Making it easier to unfollow on social media – ‘Demetrication’

The social media giants have recognised that what we might call the ‘ following’ metrics – number of  likes, shares, retweets, etc. – are having a negative effect on public discourse.

In a recent article in the December issue of The Atlantic, Jonathan Haidt and Tobias Rose-Stockwell propose that one way to reduce the harms of social media is ‘demetrication’, or “reducing the frequency and intensity of public performance”. The instinct to follow others’ posts is boosted in two ways through popularity measures –

1. The algorithm uses the number of clicks and likes as a proxy for relevance and importance, so will feed those bits of content higher up into your social media feed.
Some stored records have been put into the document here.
Simulation summary

HSE06 run on InF (Pnma) finished: calculated electronic band gap Eg with SOC included = 0.00 eV
r²SCAN run on Cd2P2O7 (P-1) finished: B0 = 71 GPa
HSE06 run on CaLa2FeO6 (C2/m) finished: calculated smallest valence-to-conduction band separation at the same k-point = 2.37 eV
r²SCAN run on SrLaMg2Rh (P4/mmm) finished: nearest-neighbour bond length d(La–Rh) = 2.62 angstrom, nearest-neighbour bond length d(Mg–Rh) = 2.68 angstrom, nearest-neighbour bond length d(Sr–Mg) = 3.74 angstrom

At the optB88-vdW level, Ti$_{2}$NbVO$_{8}$ in P1 (remark: doubtful: it includes the strain energy of another functional's geometry) shows a ΔE$_{mix}$ vs. Pc TiVO$_{4}$ and Pc TiNbO$_{4}$ of -25.19 meV/atom.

The more other people like something the more likely you are to see it. The algorithms aren’t there  to curate a range of diverse views but to increase the chance that you click and view that content.

2. Our psychological bias toward ‘social proof’ – believing that if others see something as valuable then we will too. This is a technique used in advertising – so when Hertz used to advertise itself as ‘#1 in car rentals’, it was saying that most other people chose Hertz, so you should too.

So the Unfollow team sees the trend toward hiding the number of likes as a great step in the right direction, even if that data is still used in the algorithm that feeds the content to you, but reducing the social proof bias, it increases that chances that you will click on more diverse content, and be more skeptical of what is read.

Sometimes the less we know about what others’ think (particularly the ‘crowd’ of other social media users), the more independent our thinking, the more we can Unfollow the preferences of others.

So, let’s eliminate vanity metrics for more independent thinking.